What in fact happened under NAFTA was that heavily subsidized U.S. corn flooded the Mexican market, putting millions of farmers out of work. Multinational corporations opened up factories creating low-wage jobs at the expense of organized labor and the environment. This, in turn, drove waves of migration north.

Meanwhile, corporate profits soared, and Mexico boasted the richest man in the world, Carlos Slim. Walmart and Krispy Kreme conquered Mexico, and ordinary Mexicans had access to the same consumer goods as their neighbors to the north. The economies of all three nations, measured only by GDP rather than jobs or wages, were pronounced grand successes, even though the U.S. and Canada disproportionately reaped more financial benefits.

Meanwhile, in the U.S., manufacturing jobs fell dramatically and organized labor lost even more clout. The Great Recession of 2008 worsened the downward trend, especially for Mexicans. Mexico’s economy, tied intimately to the U.S.’ because of NAFTA, suffered more than any other country in Latin America.
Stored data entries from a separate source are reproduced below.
CsAuS2 (P4/mbm)

This crystal was built from RbAuS2 (P4/mbm; itself a constructed crystal) by replacing Rb by Cs.

Method
Structure relaxed by HSE06 in the program VASP. Also run on that structure: HLE17 (VASP). Relaxed separately: r2SCAN (VASP) and the machine-learned potential PET-MAD-S 1.6.

Computing times, on virtual CPUs of a shared Intel Xeon server
Method | k-points | One run
HSE06 (VASP) | 2×2×4 | 5.6 min on 2 CPUs
r2SCAN (VASP) | 4×4×8 | 3.4 min on 1 CPU
HLE17 (VASP) | 4×4×8 | 4.1 min on 1 CPU
r2SCAN+rVV10 (VASP) | 4×4×8 | 3.6 min on 2 CPUs
DD-r2SCANH (VASP) | 2×2×4 | 1.9 min on 6 CPUs
PET-MAD-S 1.6 | n/a | under 1 s on 1 CPU
One run is the wall time to compute the 8-atom cell from scratch, at fixed geometry with those k-points, plus any analysis of its bands, orbitals and charges, which differs between methods. One run of DD-r2SCANH (VASP) leaves out the run for its permittivity. Semilocal runs correct the energies, forces and stresses of HSE06 (VASP) for a coarse k-mesh, and a single run's time leaves them out.

The formation energy's elemental references include the S8 molecule. HLE17 is the meta-GGA TPSS with its exchange raised by a quarter and its correlation halved, for band gaps. The HSE06 k-mesh is coarse, which can put its gap about 0.05 eV off.

Structure
{"space_group": "P4/mbm (No. 127)", "abc_angstrom": [8.189, 8.189, 3.583], "angles": [90, 90, 90], "sites": [["S", "4h", 0.3673, 0.1327, 0.5], ["Cs", "2a", 0, 0, 0], ["Au", "2d", 0, 0.5, 0]]}

Au has 4 S at 2.36 Å.

Properties
Property | Method and value
Band gap (eV) | HSE06 gives 2.13, r2SCAN gives 1.26, HLE17 gives 1.47
Formation energy (eV/atom) | HSE06 gives −0.607, r2SCAN gives −0.724, PET-MAD-S 1.6 gives −0.735
Volume per atom (Å³) | HSE06 gives 30.04, r2SCAN gives 29.57, PET-MAD-S 1.6 gives 29.50
Bulk modulus (GPa) | HSE06 gives 24, r2SCAN gives 26, PET-MAD-S 1.6 gives 28
Harmonic-mean electron mass (m_e) | r2SCAN gives 0.613, HLE17 gives 0.827
Harmonic-mean hole mass (m_e) | r2SCAN gives 1.17
Shear modulus (GPa) | HSE06 gives 12, r2SCAN gives 13, PET-MAD-S 1.6 gives 14
Debye temperature from elasticity (K) | HSE06 gives 159, r2SCAN gives 166, PET-MAD-S 1.6 gives 170

In HSE06 the gap is indirect; the valence edge is mainly S p and Au d. Local-orbital LDA in the program SIESTA disagrees on the volume per atom, giving 26.70 Å³.

Stability
At 0 K, PBEsol in the program GPAW finds no imaginary vibration at the zone centre.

News reports on NAFTA’s anniversary point out that as a result of the free trade agreement, Mexicans today can buy designer sneakers or iPhones. Manuel Perez-Rocha, an associate fellow at the Institute for Policy Studies in Washington, D.C., and a Mexican national, told me in an interview, “This is a new spin—praising the riches of consumerism. All these new analyses about how Mexico is becoming a more middle-class society and able to buy more products from the United States—it’s just baloney. According to official statistics from Mexico, most Mexicans are poor and belong to the lower class, and this is the reason why there has been so much migration to the United States.”